> WORK TO COMPLETE: According to the passage on carbon dioxide and public opinion, what would advanced countries have used to pressure the less developed ones if things had worked as scientists expected?

> TEXT SECTION:
__________________________________________________

IF THINGS HAD WORKED OUT BETTER
If things had worked as scientists expected, here is what would have happened. The IPCC reports would have come out. Influential people would have been convinced by it. Major news media would have reported the story in a straightforward way. People would have been convinced of their responsibilities to future generations. Kyoto would not only have been passed but implemented. The inadequacy of Kyoto would have been realized. More stringent controls would gradually have been put in place. Advanced countries would have pressured the less developed with carbon tariffs. The economic explosion in China and east Asia might have been set back a bit but probably would still be underway. And the accumulated carbon, by now, would have been lower, giving us more time to work our way out of the fossil fuel trap.
This far preferable alternative history failed to materialize because Carbon Dioxide was not "convicted" in the court of public opinion.
CARBON DIOXIDE ON TRIAL
There are those who approach anthropogenic global warming as a courtroom, and CO2 as an individual endowed with rights. CO2, on this model, is innocent until proven guilty. What is more, the proof has to be to a jury. (Not of its peers, I suppose. Who would those be? Argon, Nitrogen, Water Vapor and Laughing Gas?)

__________________________________________________

> DATA EXTRACT:
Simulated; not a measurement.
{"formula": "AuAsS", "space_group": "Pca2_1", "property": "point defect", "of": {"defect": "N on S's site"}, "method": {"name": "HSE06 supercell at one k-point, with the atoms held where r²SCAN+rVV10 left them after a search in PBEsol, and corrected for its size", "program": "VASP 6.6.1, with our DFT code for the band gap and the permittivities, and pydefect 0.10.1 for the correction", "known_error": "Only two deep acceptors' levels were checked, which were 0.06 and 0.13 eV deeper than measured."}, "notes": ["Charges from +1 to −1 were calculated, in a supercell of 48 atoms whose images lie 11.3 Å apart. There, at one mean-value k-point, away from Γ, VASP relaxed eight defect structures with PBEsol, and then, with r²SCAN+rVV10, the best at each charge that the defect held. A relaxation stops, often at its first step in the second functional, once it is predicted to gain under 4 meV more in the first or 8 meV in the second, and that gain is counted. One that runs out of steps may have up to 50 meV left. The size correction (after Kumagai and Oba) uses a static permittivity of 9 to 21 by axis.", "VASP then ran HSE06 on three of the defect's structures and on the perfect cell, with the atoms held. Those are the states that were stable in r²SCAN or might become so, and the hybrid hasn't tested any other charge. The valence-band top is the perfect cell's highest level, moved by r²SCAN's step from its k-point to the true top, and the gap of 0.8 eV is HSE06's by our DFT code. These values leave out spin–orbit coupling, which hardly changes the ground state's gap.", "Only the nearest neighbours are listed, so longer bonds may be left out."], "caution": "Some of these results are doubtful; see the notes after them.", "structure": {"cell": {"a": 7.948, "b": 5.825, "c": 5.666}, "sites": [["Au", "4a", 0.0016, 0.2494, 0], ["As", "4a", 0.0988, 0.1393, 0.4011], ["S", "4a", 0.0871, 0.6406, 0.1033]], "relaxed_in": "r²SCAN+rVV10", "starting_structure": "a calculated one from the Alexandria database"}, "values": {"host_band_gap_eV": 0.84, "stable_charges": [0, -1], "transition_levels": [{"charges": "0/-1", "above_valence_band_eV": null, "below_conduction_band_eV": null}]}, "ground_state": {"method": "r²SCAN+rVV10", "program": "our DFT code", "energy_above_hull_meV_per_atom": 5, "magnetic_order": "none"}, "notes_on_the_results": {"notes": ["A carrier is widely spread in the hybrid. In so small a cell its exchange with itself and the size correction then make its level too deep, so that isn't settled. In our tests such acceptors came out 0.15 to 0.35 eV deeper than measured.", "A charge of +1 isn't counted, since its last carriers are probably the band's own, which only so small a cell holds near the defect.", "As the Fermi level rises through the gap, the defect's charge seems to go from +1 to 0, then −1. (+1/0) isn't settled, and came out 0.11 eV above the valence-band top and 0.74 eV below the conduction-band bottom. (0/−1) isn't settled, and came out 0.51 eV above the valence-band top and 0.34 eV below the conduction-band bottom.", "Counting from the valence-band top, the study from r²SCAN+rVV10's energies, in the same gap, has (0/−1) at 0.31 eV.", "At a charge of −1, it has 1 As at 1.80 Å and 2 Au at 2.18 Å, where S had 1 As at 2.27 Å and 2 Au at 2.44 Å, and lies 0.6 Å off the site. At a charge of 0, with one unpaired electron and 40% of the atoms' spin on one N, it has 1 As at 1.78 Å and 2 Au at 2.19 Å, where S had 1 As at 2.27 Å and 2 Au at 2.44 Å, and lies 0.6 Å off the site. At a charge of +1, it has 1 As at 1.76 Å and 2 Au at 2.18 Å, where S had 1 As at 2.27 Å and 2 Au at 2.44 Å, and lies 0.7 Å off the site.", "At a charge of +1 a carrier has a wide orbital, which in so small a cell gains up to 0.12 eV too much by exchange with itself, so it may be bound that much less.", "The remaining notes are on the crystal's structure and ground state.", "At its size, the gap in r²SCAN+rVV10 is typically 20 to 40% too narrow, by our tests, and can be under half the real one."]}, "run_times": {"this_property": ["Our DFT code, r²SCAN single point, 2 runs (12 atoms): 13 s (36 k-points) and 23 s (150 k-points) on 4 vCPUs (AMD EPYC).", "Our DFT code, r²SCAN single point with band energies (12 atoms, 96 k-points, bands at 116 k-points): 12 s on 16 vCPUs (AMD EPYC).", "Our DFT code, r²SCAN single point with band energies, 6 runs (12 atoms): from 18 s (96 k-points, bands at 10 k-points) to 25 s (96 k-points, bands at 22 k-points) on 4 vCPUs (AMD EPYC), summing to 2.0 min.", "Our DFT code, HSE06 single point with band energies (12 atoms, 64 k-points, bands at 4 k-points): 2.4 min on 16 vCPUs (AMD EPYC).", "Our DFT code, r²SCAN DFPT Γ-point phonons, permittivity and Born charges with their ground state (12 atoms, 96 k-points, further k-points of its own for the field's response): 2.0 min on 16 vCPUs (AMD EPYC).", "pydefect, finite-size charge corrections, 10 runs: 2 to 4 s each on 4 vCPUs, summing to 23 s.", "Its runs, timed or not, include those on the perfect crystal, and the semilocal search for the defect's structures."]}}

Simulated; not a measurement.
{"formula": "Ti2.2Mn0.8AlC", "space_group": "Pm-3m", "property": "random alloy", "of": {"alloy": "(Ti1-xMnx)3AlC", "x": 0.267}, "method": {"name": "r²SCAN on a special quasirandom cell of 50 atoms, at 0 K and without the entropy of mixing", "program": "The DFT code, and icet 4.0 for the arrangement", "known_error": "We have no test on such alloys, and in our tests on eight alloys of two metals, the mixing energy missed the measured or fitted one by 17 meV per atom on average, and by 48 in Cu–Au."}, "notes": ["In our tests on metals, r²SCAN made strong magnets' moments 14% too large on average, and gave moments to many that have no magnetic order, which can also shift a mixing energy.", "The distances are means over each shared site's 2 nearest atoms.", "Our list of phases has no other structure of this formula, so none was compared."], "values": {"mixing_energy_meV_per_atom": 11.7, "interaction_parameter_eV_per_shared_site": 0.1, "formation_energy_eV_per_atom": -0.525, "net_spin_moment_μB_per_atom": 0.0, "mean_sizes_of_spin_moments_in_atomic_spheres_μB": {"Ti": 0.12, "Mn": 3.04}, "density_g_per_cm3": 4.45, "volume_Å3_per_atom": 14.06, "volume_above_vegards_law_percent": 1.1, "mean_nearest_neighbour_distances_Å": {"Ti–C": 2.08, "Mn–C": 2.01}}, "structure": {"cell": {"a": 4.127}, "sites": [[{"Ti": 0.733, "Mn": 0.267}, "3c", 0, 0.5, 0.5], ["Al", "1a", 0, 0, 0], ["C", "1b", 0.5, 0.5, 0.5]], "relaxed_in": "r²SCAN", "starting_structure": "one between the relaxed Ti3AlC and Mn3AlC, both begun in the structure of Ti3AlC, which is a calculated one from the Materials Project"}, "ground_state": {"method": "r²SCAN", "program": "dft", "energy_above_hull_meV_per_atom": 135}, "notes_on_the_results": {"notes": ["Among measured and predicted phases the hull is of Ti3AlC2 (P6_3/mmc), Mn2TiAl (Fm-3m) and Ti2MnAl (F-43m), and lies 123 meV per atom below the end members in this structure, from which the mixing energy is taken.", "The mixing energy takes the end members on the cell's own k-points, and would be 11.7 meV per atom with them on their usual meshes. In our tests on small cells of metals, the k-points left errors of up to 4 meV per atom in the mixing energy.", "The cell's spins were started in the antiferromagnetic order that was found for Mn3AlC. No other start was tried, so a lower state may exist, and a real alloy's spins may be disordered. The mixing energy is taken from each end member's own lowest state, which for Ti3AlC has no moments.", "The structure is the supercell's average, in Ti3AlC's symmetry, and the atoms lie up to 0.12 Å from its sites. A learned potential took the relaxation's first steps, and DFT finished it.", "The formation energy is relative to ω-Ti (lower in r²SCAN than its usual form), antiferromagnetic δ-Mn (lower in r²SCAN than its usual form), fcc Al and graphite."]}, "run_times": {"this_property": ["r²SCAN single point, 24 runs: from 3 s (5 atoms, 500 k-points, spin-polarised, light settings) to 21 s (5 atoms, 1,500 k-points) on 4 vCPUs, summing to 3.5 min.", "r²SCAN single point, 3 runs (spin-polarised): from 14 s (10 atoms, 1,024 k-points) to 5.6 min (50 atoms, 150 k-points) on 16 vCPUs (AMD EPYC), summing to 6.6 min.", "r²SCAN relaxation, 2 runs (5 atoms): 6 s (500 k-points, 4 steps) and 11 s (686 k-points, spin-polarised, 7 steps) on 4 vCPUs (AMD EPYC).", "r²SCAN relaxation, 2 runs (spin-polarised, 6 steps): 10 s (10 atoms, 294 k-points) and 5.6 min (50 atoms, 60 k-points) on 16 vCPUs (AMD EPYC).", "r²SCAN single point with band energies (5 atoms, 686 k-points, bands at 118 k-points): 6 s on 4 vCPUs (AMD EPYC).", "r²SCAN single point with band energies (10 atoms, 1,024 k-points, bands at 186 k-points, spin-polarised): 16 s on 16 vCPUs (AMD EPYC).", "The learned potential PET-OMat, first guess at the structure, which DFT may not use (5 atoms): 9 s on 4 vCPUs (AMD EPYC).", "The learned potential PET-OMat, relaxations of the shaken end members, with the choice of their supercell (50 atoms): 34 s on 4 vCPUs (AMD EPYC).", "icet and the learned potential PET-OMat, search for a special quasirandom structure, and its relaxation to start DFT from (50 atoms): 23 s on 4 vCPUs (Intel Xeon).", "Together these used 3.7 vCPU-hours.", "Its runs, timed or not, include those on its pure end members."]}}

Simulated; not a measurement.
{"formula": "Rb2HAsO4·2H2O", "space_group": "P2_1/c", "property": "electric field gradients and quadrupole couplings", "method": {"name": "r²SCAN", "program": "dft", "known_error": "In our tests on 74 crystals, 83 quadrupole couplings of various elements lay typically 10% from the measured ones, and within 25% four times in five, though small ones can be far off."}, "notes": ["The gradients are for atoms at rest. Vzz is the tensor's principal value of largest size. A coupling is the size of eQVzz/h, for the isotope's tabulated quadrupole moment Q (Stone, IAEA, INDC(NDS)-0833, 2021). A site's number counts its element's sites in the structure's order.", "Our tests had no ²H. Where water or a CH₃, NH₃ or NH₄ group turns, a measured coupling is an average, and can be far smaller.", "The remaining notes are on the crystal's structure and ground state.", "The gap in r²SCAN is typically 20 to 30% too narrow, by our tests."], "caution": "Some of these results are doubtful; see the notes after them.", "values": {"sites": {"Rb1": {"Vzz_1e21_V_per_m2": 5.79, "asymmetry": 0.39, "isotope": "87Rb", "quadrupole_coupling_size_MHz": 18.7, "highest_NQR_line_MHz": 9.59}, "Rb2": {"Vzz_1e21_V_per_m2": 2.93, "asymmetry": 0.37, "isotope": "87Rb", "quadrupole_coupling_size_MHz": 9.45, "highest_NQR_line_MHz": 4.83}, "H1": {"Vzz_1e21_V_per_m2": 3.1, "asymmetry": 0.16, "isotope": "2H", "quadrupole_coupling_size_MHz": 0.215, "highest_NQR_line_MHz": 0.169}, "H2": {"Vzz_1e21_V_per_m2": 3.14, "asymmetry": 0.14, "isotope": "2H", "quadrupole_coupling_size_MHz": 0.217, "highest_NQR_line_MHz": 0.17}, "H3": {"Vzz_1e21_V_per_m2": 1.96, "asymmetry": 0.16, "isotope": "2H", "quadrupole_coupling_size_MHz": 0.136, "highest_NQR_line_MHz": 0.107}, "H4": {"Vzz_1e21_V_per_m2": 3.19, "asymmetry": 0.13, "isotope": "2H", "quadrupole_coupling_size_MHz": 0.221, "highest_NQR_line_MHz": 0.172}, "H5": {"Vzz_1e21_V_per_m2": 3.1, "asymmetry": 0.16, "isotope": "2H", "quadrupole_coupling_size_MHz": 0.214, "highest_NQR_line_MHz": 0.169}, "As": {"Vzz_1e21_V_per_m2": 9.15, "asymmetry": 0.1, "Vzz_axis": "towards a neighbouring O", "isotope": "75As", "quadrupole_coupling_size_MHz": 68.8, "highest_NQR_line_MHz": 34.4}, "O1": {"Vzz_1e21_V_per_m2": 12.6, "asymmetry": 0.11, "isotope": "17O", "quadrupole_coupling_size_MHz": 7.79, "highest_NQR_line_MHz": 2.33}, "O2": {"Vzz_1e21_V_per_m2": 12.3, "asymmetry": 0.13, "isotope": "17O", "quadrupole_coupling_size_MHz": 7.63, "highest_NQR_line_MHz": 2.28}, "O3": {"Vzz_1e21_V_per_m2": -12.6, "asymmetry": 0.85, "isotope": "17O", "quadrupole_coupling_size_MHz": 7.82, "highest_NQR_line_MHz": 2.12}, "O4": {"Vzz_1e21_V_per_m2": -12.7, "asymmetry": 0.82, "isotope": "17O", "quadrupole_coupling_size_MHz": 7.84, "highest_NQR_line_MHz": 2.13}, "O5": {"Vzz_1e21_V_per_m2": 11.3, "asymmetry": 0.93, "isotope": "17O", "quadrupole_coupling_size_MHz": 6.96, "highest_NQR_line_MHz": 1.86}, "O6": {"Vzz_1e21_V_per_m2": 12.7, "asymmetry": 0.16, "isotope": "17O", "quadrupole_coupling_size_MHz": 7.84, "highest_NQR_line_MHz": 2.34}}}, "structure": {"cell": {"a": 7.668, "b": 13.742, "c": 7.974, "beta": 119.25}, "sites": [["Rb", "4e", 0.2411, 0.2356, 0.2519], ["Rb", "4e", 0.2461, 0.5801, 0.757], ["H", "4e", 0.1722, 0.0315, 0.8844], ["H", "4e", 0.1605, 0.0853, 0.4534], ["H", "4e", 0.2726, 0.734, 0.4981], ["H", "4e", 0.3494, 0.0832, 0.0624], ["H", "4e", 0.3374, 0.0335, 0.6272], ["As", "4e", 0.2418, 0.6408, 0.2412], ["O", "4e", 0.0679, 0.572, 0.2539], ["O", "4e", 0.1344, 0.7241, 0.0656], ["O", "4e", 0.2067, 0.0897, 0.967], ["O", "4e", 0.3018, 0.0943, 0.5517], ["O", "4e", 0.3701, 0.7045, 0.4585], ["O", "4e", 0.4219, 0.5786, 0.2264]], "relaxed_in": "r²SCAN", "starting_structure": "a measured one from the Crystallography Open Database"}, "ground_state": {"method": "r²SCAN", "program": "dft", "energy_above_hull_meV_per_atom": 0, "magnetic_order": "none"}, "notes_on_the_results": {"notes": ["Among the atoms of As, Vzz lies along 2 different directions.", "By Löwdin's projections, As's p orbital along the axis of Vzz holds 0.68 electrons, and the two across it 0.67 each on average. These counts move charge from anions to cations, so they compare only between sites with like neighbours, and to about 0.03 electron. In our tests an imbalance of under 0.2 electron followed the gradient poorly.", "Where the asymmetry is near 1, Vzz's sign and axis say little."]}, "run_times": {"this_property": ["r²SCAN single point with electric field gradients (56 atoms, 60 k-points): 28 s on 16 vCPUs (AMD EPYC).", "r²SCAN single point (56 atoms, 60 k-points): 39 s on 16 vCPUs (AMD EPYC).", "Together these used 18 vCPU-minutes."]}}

__________________________________________________

> SOLUTION TO THE EXERCISE: Carbon tariffs.